Once Again, Sheldon Cooper Solves the Paradox

Last Saturday evening I caught an episode of Big Bang Theory where Sheldon reaches through a wormhole into a series of parallel universes in an attempt to discern whether there is life there.  It is actually a practical joke he is playing on Howard and Raj who are invading his privacy to satisfy their own curiosity and it plays out quite funny.  I will come back to this point, trust me. 
Then I read an article on the internet Sunday morning giving the reasons that Americans are becoming a secularized nation and rejecting religious beliefs.  I wish that I could have found the article Sunday evening when I sat down to write this blog and if it sounds familiar to any of you readers, please send me the link. 
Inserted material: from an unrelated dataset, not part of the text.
formula; symmetry; theory; ε(0)
Gd3BiO6; Ia-3; ML-r2SCAN+U, with HSE06's ε∞; 24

The article claimed that scientists and philosophers are in a consensus that humankind has outgrown religion.  Science sees the claims of religion not only as improvable but as unfounded in a world where science has unlocked the mysteries of human existence.  Indeed, the author asserts,  religious claims are clearly in conflict with scientific knowledge and thus without credibility.  Philosophers, for their part, range from the materialist atheism of Diderot with an absolute denial of a Deity to the Enlightenment concept of a Deity who sets the clockworks of the universe in motion and then withdraws from its running its course to the Jeffersonian concept that God and Religion have a crucial role to play in the establishment of a moral order for those persons unlike themselves who are not sufficiently intelligent or moral to arrive at a natural understanding of human ethics.
I am probably not doing the article justice—I only had time to read it once before it disappeared in “the Cloud” or wherever things go these days and I don’t mean to dismiss it.  To the contrary I found it a compelling argument despite its troubling thesis.  I wasn’t overly impressed by statistics such as the claim that only 7% of scientists are religious believers; statistics as every historian knows can be cooked to come up with whatever results supports our thesis.  But the article did make me stop and think and I had fully intended to go back to it after Mass and give it a second and third read.  Again, if anyone can help me find the article, I would be interested.   
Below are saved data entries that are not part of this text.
Q: What does ML-HSE06+SOC give for the AlAs/In0.75Al0.1875Ga0.0625As heterojunction grown on GaAs(001) (remark: this method failed a lab check)?
A: The VBO (AlAs − In0.75Al0.1875Ga0.0625As) is -0.70 eV.

Q: What does ML-HSE06 give for Rb2NbF6 in P-3m1?
A: The estimated E_gap is 2.31 eV.

Task: estimate the ML-r²SCAN+rVV10 with HSE06 band edges result for the hexagonal AlN (10-10)/cubic PbTiO3 (100) interface, fit 2.
Answer: VBO (AlN − PbTiO3) 0.26 eV

Q: What does ML-r2SCAN give for Ba7Cd2Ni4Hf4O21 in Cm?
A: The modulus of rigidity (G) is 62 GPa.

Q: What does ML-r2SCAN give for Sr2P2Pd in Immm?
A: The E_form is -1.11 eV atom⁻¹.

Task: estimate the ML-r²SCAN+rVV10 with HSE06 band edges result for arsenic incorporated on the sulfur sublattice in antimony thiophosphate in P-1 (remark: further charges may be stable).
Answer: (0/-1) thermodynamic transition level above the valence band edge 1.06 eV

Q: What does ML-r²SCAN+rVV10 give for hexagonal AlN (0001)B covered by tetragonal Na2HgO2 (110), fit 3 (remark: this method failed a lab check)?
A: The work of separation is 1.77 J m-2.

Q: What does ML-r²SCAN+rVV10 give for amorphous Hf52Ti28Zr11Ge9 oxide (remark: a learned potential made the glass)?
A: The mass density is 7.12 g/cm3.

Task: estimate the ML-r2SCAN result for the (001) facet of InGa5 in Cmmm.
Answer: specific surface energy 0.41 J m-2

Q: What does ML-r²SCAN+rVV10 give for cubic PbSe (100) covered by orthorhombic Ni2Si (001) (remark: this method failed a lab check)?
A: The work of separation is 1.47 J m-2.

Task: estimate the ML-r2SCAN result for CoPtSi2 in Pmn2_1.
Answer: compression modulus 199 GPa

Q: What does ML-r²SCAN with HSE06 band edges give for C on P's site in Cu4SiP8 in I41/a (in the growth that favours it most) (remark: further charges may be stable)?
A: The defect formation energy at mid-gap is 1.73 eV.

Q: What does ML-r²SCAN+rVV10 with HSE06 band edges give for the rhombohedral LaAlO3 (10-14)/cubic InAs (110) interface?
A: The VBO (LaAlO3 − InAs) is -3.17 eV.

Q: What does ML-r2SCAN give for Cr2NiPd2 in I4/mmm?
A: The estimated E_gap is 0.00 eV.

Task: estimate the ML-r2SCAN result for Zr4Sc10GaCo5Cu6 in Immm.
Answer: ω_p 2.11 eV

Q: What does ML-r²SCAN+rVV10 give for amorphous Co60Si22Al18 (2.611 g/cm3) (remark: a learned potential made the glass)?
A: The Young's modulus of elasticity is 218 GPa.

Q: What does ML-r²SCAN+rVV10 with HSE06 band edges give for a Ti3C2Cl2 contact to 1L α-In2Se3 (octahedral In down) (remark: this method failed a lab check)?
A: The Schottky barrier to the conduction band is -0.19 eV.

Task: estimate the ML-r2SCAN result for amorphous La2O3-Ta2O5-ZrO2 (26.6 mol% Ta2O5 and 16.5 mol% ZrO2, balance La2O3) (remark: a learned potential made the glass).
Answer: static dielectric constant 23.3

Task: estimate the ML-HSE06 result for C12H12Cl4N2O4 in C2/c.
Answer: estimated E_gap 4.03 eV

Task: estimate the ML-r2SCAN result for Mg3Al15Zn5Ga in P2/m.
Answer: E_form 0.04 eV atom⁻¹

Q: What does ML-r2SCAN give for amorphous Ga62Y38 oxynitride with 29% N (remark: a learned potential made the glass)?
A: The formation energy E_f is -2.25 eV atom⁻¹.

Q: What does ML-HSE06 give for Li on Cu's site in Li6Mg4Zn2Cu3Ag3O18 in C222 (remark: further charges may be stable)?
A: The (+1/0) thermodynamic transition level above the valence band edge is 0.35 eV.

Task: estimate the ML-HSE06 result for a silver-on-strontium antisite defect in Sr9In3Ag3Se10S5 in P-1 (remark: further charges may be stable).
Answer: (0/-1) thermodynamic transition level above the valence band edge 0.30 eV

Task: estimate the ML-r2SCAN result for the TaSi3/SiO2 interface (remark: a learned potential made the glass).
Answer: work of separation with slabs frozen at the interface geometry 0.55 J m-2

Task: estimate the ML-r²SCAN+rVV10 with HSE06 band edges result for a MAX-phase Zr2InN (0001) contact to SiO2 (001) (P4_12_12), fit 4 (remark: this method failed a lab check).
Answer: Schottky barrier to the conduction band 2.58 eV

Task: estimate the ML-HSE06 result for the (230) facet of Ag2CdSiO4 in Pc (from the bulk band edges).
Answer: ionization potential (IP) 6.67 eV

Q: What does ML-r²SCAN+rVV10 with HSE06 band edges give for the monoclinic ZrSe3 (001)/cubic AlP (110) interface?
A: The VBO (ZrSe3 − AlP) is 0.15 eV.

Task: estimate the ML-r2SCAN result for an ErH2 contact to Cd2SeTe (110).
Answer: interfacial energy σ -0.41 J m-2

Task: estimate the ML-HSE06 result for Ba7SrI12Cl4 in P-1.
Answer: estimated E_gap 4.80 eV

Q: What does ML-r²SCAN+rVV10 with HSE06 band edges give for an Al (110) contact to 1L WSSe (S side down) (remark: this method failed a lab check)?
A: The Schottky barrier to the conduction band is 0.31 eV.

Task: estimate the ML-r²SCAN+rVV10 result for Mg4H11C7S2O2 in P-1.
Answer: conduction-band effective mass 2.9 m₀

Q: What does an ML model of a dielectric-dependent hybrid+SOC give for the β-AlGaO3/β-In0.5Al1.5O3 heterojunction grown on β-Al1.25In0.5Ga0.25O3(−201) (remark: this method failed a lab check)?
A: The VBO (β-AlGaO3 − β-Al1.5In0.5O3) is -0.06 eV.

What interrupted my reading the article, ironically, is that I wanted to go to Mass.  Our parish has a monthly Mass for “Families with Special Needs”—kids with Autism, Downs Syndrome, and other life challenges.  This was the pre-Christmas Mass and the number seemed to have doubled—perhaps about 250 people, about 35 or so who are “Special Needs” and the rest being their family, friends, and parishioners whose ministry is the liturgy and social that follows.  The Mass is pretty lively—it is also somewhat chaotic as the normal conventions of social behavior don’t apply.  One never knows what little bit of theatre will play out but that is precisely why we have this Mass.  Parents can bring their families to Church without worrying if some outburst or other activity will disturb the other worshipers.  We all know the fundamentals of the game at this Mass before we cross the church threshold.
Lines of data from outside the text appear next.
Mg2CdSe3 (#9), promethium substituting for cadmium (PmCd) by an ML model of the study of a defect (r²SCAN+rVV10, against HSE06's band edges, with one trapped carrier's self-interaction removed) (remark: further charges may be stable) -> mid-gap defect formation energy in the most favourable chemical-potential limit 0.89 eV
CaMg(AsO4)F (C2/c), Si on As's site, in the growth that favours it most by ML-r²SCAN with HSE06 band edges (remark: further charges may be stable) -> ΔHf (EF = E_VBM + Eg/2) 0.40 eV
HgSrS2 (#58), lanthanum substituting for strontium (LaSr) by an ML model of the study of a defect (r²SCAN, against HSE06's band edges) (remark: further charges may be stable) -> mid-gap defect formation energy in the most favourable chemical-potential limit -0.04 eV
NiCuSbS3 (#19), cobalt substituting for nickel (CoNi), in the growth that favours it most by ML-r²SCAN with HSE06 band edges (remark: further charges may be stable) -> ΔHf (EF = E_VBM + Eg/2) 0.54 eV
AlYO3 (#16), vacancy on the oxygen sublattice (VO), in the growth that favours it most by ML-r²SCAN with HSE06 band edges (remark: further charges may be stable) -> ΔHf (EF = E_VBM + Eg/2) 0.42 eV
Nb7LaO19 (#150), magnesium substituting for lanthanum (MgLa), in the growth that favours it most by ML-r²SCAN with HSE06 band edges (remark: further charges may be stable) -> ΔHf (EF = E_VBM + Eg/2) 1.60 eV
Ca3POSe3 (Cm), Ge on Se's site by an ML model of the study of a defect (r²SCAN, against HSE06's band edges) (remark: further charges may be stable) -> mid-gap defect formation energy in the most favourable chemical-potential limit 3.20 eV
NaSr3GeSe3 (I-43m), Sr on Ge's site, in the growth that favours it most by ML-r²SCAN with HSE06 band edges (remark: further charges may be stable) -> ΔHf (EF = E_VBM + Eg/2) 2.05 eV
W9Se6S11 (#12), vacancy on the tungsten sublattice (VW), in the growth that favours it most by ML-r²SCAN+rVV10 with HSE06 band edges (remark: further charges may be stable) -> ΔHf (EF = E_VBM + Eg/2) 3.77 eV
BiAg3S3 (#161), vacancy on the silver sublattice (VAg), in the growth that favours it most by ML-r²SCAN with HSE06 band edges (remark: further charges may be stable) -> ΔHf (EF = E_VBM + Eg/2) -0.18 eV
NaBiTeS (R3m), S on Na's site, in the growth that favours it most by ML-r²SCAN+rVV10 with HSE06 band edges (remark: further charges may be stable) -> ΔHf (EF = E_VBM + Eg/2) 1.43 eV
AgPtGaO4 (Imma), Pt on Ag's site, in the growth that favours it most by ML-r²SCAN with HSE06 band edges (remark: further charges may be stable) -> ΔHf (EF = E_VBM + Eg/2) 1.99 eV
Mg2P2O7 (C2/m), Cu on Mg's site, in the growth that favours it most by ML-r²SCAN with HSE06 band edges (remark: further charges may be stable) -> ΔHf (EF = E_VBM + Eg/2) 0.28 eV
ZnCd2Te3 (#9), gadolinium substituting for cadmium (GdCd), in the growth that favours it most by ML-r²SCAN+rVV10 with HSE06 band edges (remark: further charges may be stable) -> ΔHf (EF = E_VBM + Eg/2) 1.06 eV
CuBTe2 (#33), promethium substituting for copper (PmCu), in the growth that favours it most by ML-r²SCAN with HSE06 band edges (remark: further charges may be stable) -> ΔHf (EF = E_VBM + Eg/2) 4.59 eV
Cu2InAlSeS3 (P1), Fe on Al's site by an ML model of the study of a defect (r²SCAN, against HSE06's band edges) (remark: further charges may be stable) -> mid-gap defect formation energy in the most favourable chemical-potential limit 0.05 eV
GaAgSe2 (#122), antimony substituting for selenium (SbSe), in the growth that favours it most by ML-r²SCAN with HSE06 band edges (remark: further charges may be stable) -> ΔHf (EF = E_VBM + Eg/2) 1.17 eV
YAsO4 (#141), nitrogen substituting for oxygen (NO), in the growth that favours it most by ML-r²SCAN with HSE06 band edges (remark: further charges may be stable) -> ΔHf (EF = E_VBM + Eg/2) 3.35 eV
GeSi2As3 (#12), vacancy on the arsenic sublattice (VAs), in the growth that favours it most by ML-r²SCAN+rVV10 with HSE06 band edges (remark: further charges may be stable) -> ΔHf (EF = E_VBM + Eg/2) 2.12 eV
AgLa4Na3Se6S2 (#166), vacancy on the selenium sublattice (VSe) by an ML model of the study of a defect (r²SCAN, against HSE06's band edges) (remark: further charges may be stable) -> mid-gap defect formation energy in the most favourable chemical-potential limit 2.95 eV
In2Li2GeS6 (#9), vacancy on the indium sublattice (VIn), in the growth that favours it most by ML-r²SCAN with HSE06 band edges (remark: further charges may be stable) -> ΔHf (EF = E_VBM + Eg/2) 2.16 eV
NaBC (#187), calcium substituting for sodium (CaNa), in the growth that favours it most by ML-r²SCAN with HSE06 band edges (remark: further charges may be stable) -> ΔHf (EF = E_VBM + Eg/2) 0.72 eV
corundum-type Nb2Mg4O9, lithium substituting for magnesium (LiMg), in the growth that favours it most by ML-r²SCAN with HSE06 band edges (remark: further charges may be stable) -> ΔHf (EF = E_VBM + Eg/2) 0.26 eV
Eu3B12S7O14 (Pmn21), O vacancy, in the growth that favours it most by ML-r²SCAN with HSE06 band edges (remark: further charges may be stable) -> ΔHf (EF = E_VBM + Eg/2) 2.06 eV
GaScCaBaO4 (#12), scandium-on-gallium antisite defect (ScGa), in the growth that favours it most by ML-r²SCAN with HSE06 band edges (remark: further charges may be stable) -> ΔHf (EF = E_VBM + Eg/2) 2.09 eV
Re2O4Cl5 (#1), sulfur substituting for chlorine (SCl), in the growth that favours it most by ML-r²SCAN with HSE06 band edges (remark: further charges may be stable) -> ΔHf (EF = E_VBM + Eg/2) 1.74 eV
HgLi2GeTe4 (#7), lithium-on-germanium antisite defect (LiGe), in the growth that favours it most by ML-r²SCAN with HSE06 band edges (remark: further charges may be stable) -> ΔHf (EF = E_VBM + Eg/2) 1.45 eV
ordered Cd0.5Zn0.5Se (#8), fluorine substituting for selenium (FSe), in the growth that favours it most by ML-r²SCAN+rVV10 with HSE06 band edges (remark: further charges may be stable) -> ΔHf (EF = E_VBM + Eg/2) 0.89 eV
W2Ti13O32 (#5), oxygen interstitial (O(i)), in the growth that favours it most by ML-r²SCAN with HSE06 band edges (remark: further charges may be stable) -> ΔHf (EF = E_VBM + Eg/2) 2.03 eV
CuCa5O6 (#12), gadolinium substituting for copper (GdCu), in the growth that favours it most by ML-r²SCAN with HSE06 band edges (remark: further charges may be stable) -> ΔHf (EF = E_VBM + Eg/2) 0.87 eV
Ti2BaSeS3O (#2), aluminum substituting for titanium (AlTi), in the growth that favours it most by ML-r²SCAN+rVV10 with HSE06 band edges (remark: further charges may be stable) -> ΔHf (EF = E_VBM + Eg/2) 1.33 eV
SrSO4 (#62), yttrium substituting for strontium (YSr), in the growth that favours it most by ML-r²SCAN with HSE06 band edges (remark: further charges may be stable) -> ΔHf (EF = E_VBM + Eg/2) 0.96 eV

But as I watched that congregation in Church and thought about the academics who are becoming evangelists for the rising secularism of our post-Christian culture, I could only think back to Sheldon and his wormhole into various parallel universes and it hit me how we believers and our non-believing friends live in parallel universes.  The Special Needs faithful and their families would not have any interest in what the Philosophical and Scientific communities supposedly are saying about religion.  They wouldn’t (for the most part) understand it and, more important, it would ring false to their experience.  And the academics (and remember I know those ivory towers well having spent my years in the club) are, for the most part, clueless about what it means to live a life of 24/7 responsibility for someone who faces the sorts of challenges that a parent or family member of a “Special Needs” individual has.  I am not saying that one is right and the other is wrong.  Each system has its own internal cohesion, but the reality coordinates differ in each universe.  I also know from attending these monthly Masses which universe I want to live in—which universe has the reality coordinates that ring most true to my experience and in which universe I might not find sure and fixed answers to speculative questions, but where I do find meaning for life.